Postby rawill » Sat Sep 26, 2015 9:59 am

Thank you all

Hm, well I just did a double check!
I did have the controller set to "sealed" and not flooded as I said!
My 240 charger is Powertech 12 amp battery charger, (sourced from Jaycar) 3 stage I think.
I use my generator in the morning to make coffee etc, maybe 30-45 minutes, and sometimes in the evening say about 60 minutes.
If using the coffee machine it was previously a modified sinewave 5.5 generator, but for battery charging only it was a 1kw pure sinewave generator.
I have sold those and bought a 2.8 kw pure sinewave generator, (remote start etc)
Currently and historically
I only use the generator to run the 240 battery charger, I have never charged the batteries from the attached 12v charge point in the generator.

I have not been topping up the water in the batteries very much at all, maybe 2 times a year, but it was not distilled water, tank water, but sometimes bore water may have been added, we live rural, tank water and bore water when needed.

I have a large display to show the voltage, as well as the small display in the Battery monitor and controller.
I can see the large display at a glance, max volts historically (annecdotally) is max 14.5.
Now 13.8 I think on the gel setting!

However something is a bit amiss here, I want to figure it out before I damage any more batteries.
Neddy, yes, I would be very surprised if the Prostar unit was causing a problem.

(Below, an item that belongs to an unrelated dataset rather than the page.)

DFT results

(0001)-oriented wurtzite AlN between shorted (001)-oriented platinum electrodes, 8 cation planes in the film, lattice mismatch taken up by straining the fcc platinum, sharp-interface monodomain model; RPBE on r²SCAN+rVV10 geometries (remark: not checked against measurements); out-of-plane electric field in the film (negative if it opposes the polarization): 0.9 MV/cm
product complex of the gas-phase reaction SiCl(CH3)3 + Si(OH)3(Si(OH)3) → Si(CH3)3(Si(OH)3) + SiCl(OH)3, singlet; second reactant: a molecular model of an oxygen vacancy, which is an Si-Si bond; surface modeled: silica; ωB97X-D3(BJ); Si-Cl distance (bond that the reaction forms): 2.06 Å; Si-Cl Mayer bond order (bond that the reaction forms): 1.10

Matt a voltage logger like you suggest might be something I will do, rather than rely on my observations!
Dene, hopefully it could be the top up water that caused the issue.

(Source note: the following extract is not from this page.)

Calculated properties

FeHfF6 (P-1) by r²SCAN+U → electron band mass 24.00 m₀
barium hexafluorohafnate (BaHfF6) (R-3m, #166) by DFT-r2SCAN → electron band mass 1.10 m₀
CoIrSb6 (cobalt iridium antimonide) (C2/m, #12) by DFT-r2SCAN → electron band mass 0.15 m₀
Ba2RuO2Se2 (C2/m, #12) by DFT-r2SCAN → electron band mass 1.20 m₀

We run a 12v fridge, 4kw Deisel heater, TV, lights,
Max draw about 10 amps at times, usually about 4-5 when everything gets up and running on a cold day and running the heater.
When it is like that I run the generator to stop the draw being too tough on the battery, say when the heater is starting, or trying to get the van warm.
DOD, I try to use the top 25%, prefereably less, but who knows for sure, a logger would help here, sometimes I have gone lower than I want to.

Thank you all.

Robin and Averil 16590 - Crusin - 1989 Nissan Condor - 28 sq meters CSC - toad 010 Micra - (1978 Mitsi Canter which must go!~!)


Re: Flooded Battery Failure

Postby Teardrop » Sat Sep 26, 2015 10:15 am


The water would not help, but your main problem may be elsewhere. At the setting you have used, your batteries may be sulphated from undercharging. The liquid in flooded batteries stratifies (forms layers of different density) over time and every so often they should have an "equalise" charge which is normally 15.5 volts for a period to stir them up and re-mix them. This is your main protection against sulphation.